Editor’s note: This commentary is by state Sen. Becca Balint, D-Windham, and the majority leader in the Senate. She lives in Brattleboro.
[A] new friend recently confided in me that she’s feeling frustrated because she keeps having the same argument with her dad. As she and her husband struggle to make student loan payments, find affordable child care, and pay their mortgage, her father chimes in with: “When I was your age …” and then list all the ways in which his generation worked harder. She told me, “We can’t work any harder. How can I get him to see that?”
I get this question a lot from constituents.The financial predicament of millennials is much more challenging than what Gen Xers, like myself, or the boomers navigated, but the message isn’t getting through. Instead of relying on conventional stereotypes, we must understand the realities millennials face.
According to estimates from the U.S. Census Bureau, millennials now outnumber baby boomers: over 83 million millennials compared to 75.4 million boomers. That means that the health and strength of our nation is tied to the success of these adults, and we should all be concerned that this generation faces significant obstacles to financial security.
A report compiled by the Young Invincibles Think Tank compares the financial health of young Americans in earlier generations to that of millennials. Today’s young adults face significant declines in five important fiscal areas: income, assets, net wealth, home ownership and retirement savings.
Wages have declined by 20 percent since 1989 – when I was about to graduate from college, and millennials can expect to earn $10,000 less per year than my peers did. And a lower starting salary greatly impacts one’s long-term earnings. As well, because millennials started on a lower economic rung, due to the Great Recession, they have less money to invest in education, thus further depressing their wages.
Boomers and Gen Xers did not need to attain a college education in order to make a decent living. Millennials who graduate college with debt will make about the same money as boomers who only had a high school diploma. While not all jobs today require a college degree, our modern economy greatly favors young adults who get further training or education. The greatest wage declines since 1989 have been among adults without college degrees.
Almost half of Vermont high school graduates do not immediately go on to college, and while 60 percent eventually enroll in post-secondary programs, 14 percent drop out, according to a 2015 report released by the Vermont Student Assistance Corp. And they’ll leave college with more debt. Between the time millennials were born and when they enrolled in college, college tuition at public four-year colleges rose by an astounding 213 percent.
According to a report by personal finance site Student Loan Hero, millennials purchasing a home today will pay 39 percent more (adjusted for inflation) than boomers who bought their homes in the 1980s. Millennials also pay significantly higher rents: a national average of $1,358. Gen Xers paid just $850 (in today’s dollars) in rent per month and the boomers paid under $500. These young people start with less earnings and then pay more for housing. The reality is that millennials have about half the net wealth boomers had at the same age.
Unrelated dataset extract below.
Relaxed crystal structures

MgZn2S3 (Imm2), relaxed in r2SCAN+rVV10:
{"group": "Imm2", "cell": {"a": 3.855, "b": 11.59, "c": 5.471}, "sites": [["Mg", "2a", 0, 0, 0], ["Zn", "4d", 0, 0.3315, 0.9993], ["S", "2b", 0, 0.5, 0.7668], ["S", "4d", 0, 0.1716, 0.7417]]}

Vermont’s young families face much bigger financial obstacles than their predecessors. They aren’t whining; they’re telling the truth, and we need to listen. My work in the Legislature has included expanding our successful Down Payment Assistance program through the Vermont Housing Finance Agency and working on the Building Bright Futures Think Tank on affordable, high quality child care. There are many concrete steps we can take to, but an important one is honestly acknowledging the challenge rather than denying it.